* **Extract provided**:
########################################

Forum Moderators: open

Message Too Old, No Replies

Servers returning 403 rather than 404 for robots.txt file......

         

kahuna

9:52 pm on Mar 26, 2004 (gmt 0)

10+ Year Member



Servers returning 403 rather than 404 for robots.txt file......
Sorry to bring this up here but G is the king so I have some websites I am working with and the above is being returned as mentioned........

So for the king of bots... what are we talking about here and the significance of a 403 error and a 404 error in the robots.txt file search of G.
That is does it make a difference.

Kahuna.

Marcia

9:57 pm on Mar 26, 2004 (gmt 0)

WebmasterWorld Senior Member 10+ Year Member



This is happening only with Googlebot? What about other search engines? 403 or 404 for those?

Powdork

1:37 am on Mar 27, 2004 (gmt 0)

WebmasterWorld Senior Member 10+ Year Member



If what you are saying is that your servers are returning a 403 Forbidden Header when robots.txt is requested then you do have a problem with G. When G receives a 404 she will spider. When she receives a 200 she will follow the arguments in the file according to protocal. When she receives anything else, she goes away and should not spider the entire domain.
That is only my understanding. Someone plz correct me otherwise.

kahuna

12:24 pm on Mar 27, 2004 (gmt 0)

10+ Year Member



Google has yet to spider the page (luckily), MSN and Ink have come by and it's all 403 errors.
It is a Linux system that is obviously set up incorrectly...
I don't use a robots.txt file, so the error should be a 404 error... but as mentioned the 403 are being returned because of the glitch.

So I am "hoping ++++" that the bots just ignor the difference... Boy.. this sure would screw somebody up that didn't know about these things... what rookie uploads a robots.txt file? I just uploaded a blank robots.txt file until the company fixes the problem.

Thanks again group.

ciml

12:57 pm on Mar 27, 2004 (gmt 0)

WebmasterWorld Senior Member 10+ Year Member



There was (maybe is) an Apache derived server returning 403 instead of 404.

While Powdork's description makes sense, this was a big enough problem for Google to switch their behaviour and crawl domains where /robots.txt returned 403.

That was some time ago, but if it's still the case then 403 for /robots.txt should be no problem.

kahuna

1:36 pm on Mar 27, 2004 (gmt 0)

10+ Year Member



The operating system is: Linux 2.2.19-6.2.11
The web server is: Apache/1.3.9 (Unix) (Red Hat/Linux) PHP/4.3.1

So I am hopefully guessing that MSN and Ink that already visited will behave the same way.

And once again thank you very much group.

K.

encyclo

1:41 pm on Mar 27, 2004 (gmt 0)

WebmasterWorld Senior Member 10+ Year Member



I don't use a robots.txt file, so the error should be a 404 error.

You should deal with the most urgent problem first.

Before doing anything else, upload a blank (empty) file called robots.txt to your document root - that way, the bots won't get any error and your site will be indexed. Only then should you worry about incorrect error codes, probably by emailing your hosting company to complain about their setup.

kahuna

3:01 pm on Mar 27, 2004 (gmt 0)

10+ Year Member



Thanks Encyclo... I did that a few messages back just in case the bots didn't like the info.

I got this back from the host "This is because the folder is control. If you look for the same file in an uncontrolled folder you will get the 404 error. www.mydomain.com/images/robots.txt"

Anyway... this is starting to head towards a more technical nature about apache servers so I'll stop posting here...

Thanks again group.

########################################

* **Problem to work on**: In the forum thread about servers returning 403 for robots.txt, what web server does kahuna list in the post made at 1:36 pm on Mar 27, 2004?

* **Data**:

########################################

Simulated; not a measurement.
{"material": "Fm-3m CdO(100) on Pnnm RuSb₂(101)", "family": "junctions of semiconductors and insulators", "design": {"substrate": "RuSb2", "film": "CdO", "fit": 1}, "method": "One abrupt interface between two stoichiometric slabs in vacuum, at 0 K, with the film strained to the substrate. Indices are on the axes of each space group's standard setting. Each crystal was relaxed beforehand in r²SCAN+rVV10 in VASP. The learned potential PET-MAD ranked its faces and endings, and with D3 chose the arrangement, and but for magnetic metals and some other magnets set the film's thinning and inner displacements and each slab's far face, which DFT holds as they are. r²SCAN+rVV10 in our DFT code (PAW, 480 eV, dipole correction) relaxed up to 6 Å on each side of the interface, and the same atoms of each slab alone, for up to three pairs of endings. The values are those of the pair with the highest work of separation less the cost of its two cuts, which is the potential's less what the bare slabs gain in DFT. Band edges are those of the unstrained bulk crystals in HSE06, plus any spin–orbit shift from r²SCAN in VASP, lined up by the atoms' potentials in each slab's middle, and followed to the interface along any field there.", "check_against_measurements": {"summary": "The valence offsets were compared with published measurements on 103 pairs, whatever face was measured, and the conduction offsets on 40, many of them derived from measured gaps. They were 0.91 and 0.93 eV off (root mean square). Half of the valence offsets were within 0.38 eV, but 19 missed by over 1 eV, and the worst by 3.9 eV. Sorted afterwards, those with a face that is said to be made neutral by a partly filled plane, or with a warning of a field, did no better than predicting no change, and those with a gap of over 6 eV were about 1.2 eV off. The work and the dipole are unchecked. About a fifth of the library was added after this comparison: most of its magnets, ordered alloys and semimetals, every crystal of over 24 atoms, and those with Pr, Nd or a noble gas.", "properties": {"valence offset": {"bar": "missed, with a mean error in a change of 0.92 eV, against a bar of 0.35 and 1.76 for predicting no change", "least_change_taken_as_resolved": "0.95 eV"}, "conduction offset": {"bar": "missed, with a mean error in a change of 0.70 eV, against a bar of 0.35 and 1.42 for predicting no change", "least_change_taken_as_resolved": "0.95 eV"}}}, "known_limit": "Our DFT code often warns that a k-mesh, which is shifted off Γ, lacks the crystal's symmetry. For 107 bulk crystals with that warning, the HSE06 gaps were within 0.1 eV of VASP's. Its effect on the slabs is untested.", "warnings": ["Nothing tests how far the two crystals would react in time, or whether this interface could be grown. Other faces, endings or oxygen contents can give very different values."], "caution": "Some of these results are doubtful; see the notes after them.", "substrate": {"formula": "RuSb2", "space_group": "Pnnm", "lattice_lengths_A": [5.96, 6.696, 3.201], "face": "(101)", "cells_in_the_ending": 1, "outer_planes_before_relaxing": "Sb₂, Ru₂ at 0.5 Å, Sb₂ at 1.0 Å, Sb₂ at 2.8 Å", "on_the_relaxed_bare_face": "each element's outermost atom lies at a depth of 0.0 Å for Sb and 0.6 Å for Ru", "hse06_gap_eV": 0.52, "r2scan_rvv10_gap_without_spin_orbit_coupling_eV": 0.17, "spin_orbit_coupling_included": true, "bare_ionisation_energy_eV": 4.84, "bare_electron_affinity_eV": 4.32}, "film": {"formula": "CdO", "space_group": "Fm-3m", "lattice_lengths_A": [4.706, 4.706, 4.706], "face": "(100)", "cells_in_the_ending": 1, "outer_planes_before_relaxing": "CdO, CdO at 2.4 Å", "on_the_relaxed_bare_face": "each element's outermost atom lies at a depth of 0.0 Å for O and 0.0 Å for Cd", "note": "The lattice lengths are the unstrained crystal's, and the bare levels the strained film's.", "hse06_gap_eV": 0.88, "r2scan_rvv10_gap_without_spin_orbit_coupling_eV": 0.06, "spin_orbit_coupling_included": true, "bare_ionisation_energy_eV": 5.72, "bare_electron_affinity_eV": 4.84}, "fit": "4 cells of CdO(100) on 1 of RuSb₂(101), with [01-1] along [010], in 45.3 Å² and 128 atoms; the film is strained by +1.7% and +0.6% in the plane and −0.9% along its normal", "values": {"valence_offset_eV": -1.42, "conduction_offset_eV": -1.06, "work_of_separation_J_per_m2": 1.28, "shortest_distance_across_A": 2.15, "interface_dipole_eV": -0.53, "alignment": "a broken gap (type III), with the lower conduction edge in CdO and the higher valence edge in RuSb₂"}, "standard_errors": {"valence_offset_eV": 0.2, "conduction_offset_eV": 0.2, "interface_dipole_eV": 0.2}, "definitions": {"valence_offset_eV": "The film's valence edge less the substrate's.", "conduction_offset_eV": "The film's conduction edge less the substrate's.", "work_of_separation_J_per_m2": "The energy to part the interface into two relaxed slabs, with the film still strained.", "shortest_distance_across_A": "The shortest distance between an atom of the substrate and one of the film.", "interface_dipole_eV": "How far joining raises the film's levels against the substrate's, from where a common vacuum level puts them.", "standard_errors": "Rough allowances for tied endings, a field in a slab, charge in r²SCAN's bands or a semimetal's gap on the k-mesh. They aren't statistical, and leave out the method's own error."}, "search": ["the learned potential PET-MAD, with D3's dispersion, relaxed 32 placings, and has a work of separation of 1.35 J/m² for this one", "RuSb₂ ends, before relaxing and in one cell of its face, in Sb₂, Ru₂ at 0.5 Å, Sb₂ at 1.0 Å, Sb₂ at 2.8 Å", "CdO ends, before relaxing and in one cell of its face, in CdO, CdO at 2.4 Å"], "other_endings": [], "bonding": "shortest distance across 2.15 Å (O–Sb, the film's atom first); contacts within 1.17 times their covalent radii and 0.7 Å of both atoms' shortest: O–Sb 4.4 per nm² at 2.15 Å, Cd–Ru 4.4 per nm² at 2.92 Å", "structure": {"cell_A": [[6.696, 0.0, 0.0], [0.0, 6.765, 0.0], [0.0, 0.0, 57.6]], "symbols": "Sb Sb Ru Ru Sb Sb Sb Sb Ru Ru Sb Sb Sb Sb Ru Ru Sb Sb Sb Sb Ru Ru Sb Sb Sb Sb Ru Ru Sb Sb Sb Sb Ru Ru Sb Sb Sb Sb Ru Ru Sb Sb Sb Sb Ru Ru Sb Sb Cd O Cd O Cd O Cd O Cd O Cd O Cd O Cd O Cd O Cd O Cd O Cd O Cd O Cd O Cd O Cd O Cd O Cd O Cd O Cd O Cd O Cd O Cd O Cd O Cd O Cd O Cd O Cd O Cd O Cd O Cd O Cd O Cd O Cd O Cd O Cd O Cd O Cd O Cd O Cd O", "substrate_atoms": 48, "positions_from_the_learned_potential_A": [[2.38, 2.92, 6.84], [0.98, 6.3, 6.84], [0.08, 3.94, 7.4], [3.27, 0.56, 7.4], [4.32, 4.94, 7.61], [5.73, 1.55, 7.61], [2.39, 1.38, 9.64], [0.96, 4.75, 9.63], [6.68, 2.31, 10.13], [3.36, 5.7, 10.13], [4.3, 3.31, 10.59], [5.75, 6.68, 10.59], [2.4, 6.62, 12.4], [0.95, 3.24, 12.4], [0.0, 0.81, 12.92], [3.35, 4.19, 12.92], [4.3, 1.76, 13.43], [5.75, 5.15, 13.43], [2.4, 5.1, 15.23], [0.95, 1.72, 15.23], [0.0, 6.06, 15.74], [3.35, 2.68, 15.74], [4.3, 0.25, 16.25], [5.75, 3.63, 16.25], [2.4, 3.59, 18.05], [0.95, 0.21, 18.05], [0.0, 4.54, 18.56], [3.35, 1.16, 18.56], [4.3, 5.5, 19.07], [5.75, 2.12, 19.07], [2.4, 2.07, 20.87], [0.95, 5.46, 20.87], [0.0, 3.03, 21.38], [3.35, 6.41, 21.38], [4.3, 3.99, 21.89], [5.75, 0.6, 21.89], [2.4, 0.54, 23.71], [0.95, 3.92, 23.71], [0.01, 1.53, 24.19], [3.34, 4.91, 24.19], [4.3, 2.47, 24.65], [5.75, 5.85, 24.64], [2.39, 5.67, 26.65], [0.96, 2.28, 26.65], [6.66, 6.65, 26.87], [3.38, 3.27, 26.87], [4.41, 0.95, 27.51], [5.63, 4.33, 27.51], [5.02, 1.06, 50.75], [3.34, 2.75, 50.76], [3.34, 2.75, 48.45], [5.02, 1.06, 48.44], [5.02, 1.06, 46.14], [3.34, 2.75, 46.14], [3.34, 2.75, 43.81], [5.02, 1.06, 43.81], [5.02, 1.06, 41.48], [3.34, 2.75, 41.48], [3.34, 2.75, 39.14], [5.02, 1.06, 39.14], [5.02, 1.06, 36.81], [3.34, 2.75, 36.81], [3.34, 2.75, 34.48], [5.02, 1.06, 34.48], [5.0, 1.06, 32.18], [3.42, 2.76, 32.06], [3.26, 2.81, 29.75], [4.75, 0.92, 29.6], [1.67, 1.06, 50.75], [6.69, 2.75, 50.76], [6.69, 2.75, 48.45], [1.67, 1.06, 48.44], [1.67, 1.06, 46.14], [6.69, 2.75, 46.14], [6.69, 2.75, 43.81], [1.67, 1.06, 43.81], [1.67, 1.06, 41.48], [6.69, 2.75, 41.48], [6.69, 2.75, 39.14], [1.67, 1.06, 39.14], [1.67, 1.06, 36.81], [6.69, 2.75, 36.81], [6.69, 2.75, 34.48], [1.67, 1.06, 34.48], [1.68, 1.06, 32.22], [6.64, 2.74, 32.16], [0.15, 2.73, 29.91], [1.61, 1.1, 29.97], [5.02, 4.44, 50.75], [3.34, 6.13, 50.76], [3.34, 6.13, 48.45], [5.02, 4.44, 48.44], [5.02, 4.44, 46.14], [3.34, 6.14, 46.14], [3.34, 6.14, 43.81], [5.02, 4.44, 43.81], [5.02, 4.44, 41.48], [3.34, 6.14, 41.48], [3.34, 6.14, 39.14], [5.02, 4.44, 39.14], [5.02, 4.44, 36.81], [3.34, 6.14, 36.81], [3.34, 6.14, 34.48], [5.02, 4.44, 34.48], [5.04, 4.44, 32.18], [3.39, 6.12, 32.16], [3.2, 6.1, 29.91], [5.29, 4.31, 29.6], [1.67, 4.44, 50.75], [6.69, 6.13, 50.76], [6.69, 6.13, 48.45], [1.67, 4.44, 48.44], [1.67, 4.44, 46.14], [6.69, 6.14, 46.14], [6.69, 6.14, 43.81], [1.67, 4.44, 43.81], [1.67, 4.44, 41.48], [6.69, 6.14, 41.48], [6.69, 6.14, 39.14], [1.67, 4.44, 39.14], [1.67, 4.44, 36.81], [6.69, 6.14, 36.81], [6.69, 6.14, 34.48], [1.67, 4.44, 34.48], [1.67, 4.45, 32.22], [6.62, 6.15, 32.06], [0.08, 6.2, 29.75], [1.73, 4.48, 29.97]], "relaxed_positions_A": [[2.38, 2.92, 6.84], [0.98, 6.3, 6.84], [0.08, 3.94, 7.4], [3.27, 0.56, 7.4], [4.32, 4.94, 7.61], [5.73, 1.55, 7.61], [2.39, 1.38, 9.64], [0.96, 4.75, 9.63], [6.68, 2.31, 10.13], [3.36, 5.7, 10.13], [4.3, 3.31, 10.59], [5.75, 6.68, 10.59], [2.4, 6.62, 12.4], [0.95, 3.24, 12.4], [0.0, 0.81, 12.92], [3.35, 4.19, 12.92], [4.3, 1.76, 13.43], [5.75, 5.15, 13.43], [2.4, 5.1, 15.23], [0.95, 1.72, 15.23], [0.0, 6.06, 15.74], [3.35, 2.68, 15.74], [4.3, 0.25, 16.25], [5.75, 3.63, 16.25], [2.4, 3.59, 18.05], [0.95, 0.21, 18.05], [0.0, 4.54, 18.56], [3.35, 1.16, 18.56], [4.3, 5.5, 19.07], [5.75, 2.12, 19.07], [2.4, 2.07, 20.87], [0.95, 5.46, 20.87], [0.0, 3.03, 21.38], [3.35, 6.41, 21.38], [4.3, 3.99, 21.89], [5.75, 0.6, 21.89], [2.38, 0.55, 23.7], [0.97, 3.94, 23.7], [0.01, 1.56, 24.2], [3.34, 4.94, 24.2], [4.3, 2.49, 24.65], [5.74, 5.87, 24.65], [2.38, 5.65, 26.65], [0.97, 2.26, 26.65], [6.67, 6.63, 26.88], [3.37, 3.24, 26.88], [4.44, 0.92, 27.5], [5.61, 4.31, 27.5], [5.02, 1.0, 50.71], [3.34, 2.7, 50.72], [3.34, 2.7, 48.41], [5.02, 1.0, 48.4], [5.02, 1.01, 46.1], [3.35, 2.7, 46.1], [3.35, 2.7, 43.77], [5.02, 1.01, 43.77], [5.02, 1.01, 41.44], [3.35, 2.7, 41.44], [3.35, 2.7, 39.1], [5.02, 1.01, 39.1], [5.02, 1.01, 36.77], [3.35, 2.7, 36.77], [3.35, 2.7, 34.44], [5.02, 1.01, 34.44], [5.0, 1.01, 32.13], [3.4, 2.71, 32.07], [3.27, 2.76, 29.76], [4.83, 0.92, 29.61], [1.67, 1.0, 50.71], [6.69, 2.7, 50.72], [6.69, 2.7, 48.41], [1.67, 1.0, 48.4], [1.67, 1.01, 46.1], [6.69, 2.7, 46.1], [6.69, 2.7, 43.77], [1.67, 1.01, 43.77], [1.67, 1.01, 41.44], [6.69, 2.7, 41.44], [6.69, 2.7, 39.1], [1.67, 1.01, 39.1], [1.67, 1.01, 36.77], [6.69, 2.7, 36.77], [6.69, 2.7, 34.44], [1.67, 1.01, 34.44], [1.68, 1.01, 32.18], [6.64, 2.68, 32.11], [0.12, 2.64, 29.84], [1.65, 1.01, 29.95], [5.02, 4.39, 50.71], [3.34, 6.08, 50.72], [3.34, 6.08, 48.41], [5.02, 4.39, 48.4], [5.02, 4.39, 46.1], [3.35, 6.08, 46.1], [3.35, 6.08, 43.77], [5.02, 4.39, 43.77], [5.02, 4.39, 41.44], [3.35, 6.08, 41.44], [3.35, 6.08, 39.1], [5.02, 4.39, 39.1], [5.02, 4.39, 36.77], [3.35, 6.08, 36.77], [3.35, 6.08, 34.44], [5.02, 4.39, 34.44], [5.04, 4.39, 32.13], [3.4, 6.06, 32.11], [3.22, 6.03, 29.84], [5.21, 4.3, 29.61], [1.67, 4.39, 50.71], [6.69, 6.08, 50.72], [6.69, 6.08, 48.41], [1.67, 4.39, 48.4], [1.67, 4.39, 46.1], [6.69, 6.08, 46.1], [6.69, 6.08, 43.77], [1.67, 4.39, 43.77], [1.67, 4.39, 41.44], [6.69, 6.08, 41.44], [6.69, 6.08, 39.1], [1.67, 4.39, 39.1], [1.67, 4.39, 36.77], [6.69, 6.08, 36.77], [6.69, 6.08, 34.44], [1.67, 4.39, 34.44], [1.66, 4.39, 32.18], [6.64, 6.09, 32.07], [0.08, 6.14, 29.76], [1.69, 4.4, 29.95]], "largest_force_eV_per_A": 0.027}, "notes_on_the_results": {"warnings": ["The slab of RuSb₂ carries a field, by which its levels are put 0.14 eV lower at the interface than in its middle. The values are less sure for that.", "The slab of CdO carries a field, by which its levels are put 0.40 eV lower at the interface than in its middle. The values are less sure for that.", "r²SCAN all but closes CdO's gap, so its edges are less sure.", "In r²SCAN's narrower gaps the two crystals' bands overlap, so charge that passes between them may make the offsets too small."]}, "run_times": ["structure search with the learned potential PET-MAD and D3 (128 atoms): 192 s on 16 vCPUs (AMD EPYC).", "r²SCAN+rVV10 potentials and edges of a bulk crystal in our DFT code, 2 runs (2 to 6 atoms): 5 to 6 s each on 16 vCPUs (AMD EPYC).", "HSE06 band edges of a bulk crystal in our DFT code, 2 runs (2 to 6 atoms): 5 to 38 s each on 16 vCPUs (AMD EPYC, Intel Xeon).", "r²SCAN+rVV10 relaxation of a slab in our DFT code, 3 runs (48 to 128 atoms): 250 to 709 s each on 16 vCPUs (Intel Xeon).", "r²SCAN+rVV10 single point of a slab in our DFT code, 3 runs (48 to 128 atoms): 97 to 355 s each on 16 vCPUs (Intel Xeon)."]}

########################################

* **Task output**: Apache/1.3.9 (Unix) (Red Hat/Linux) PHP/4.3.1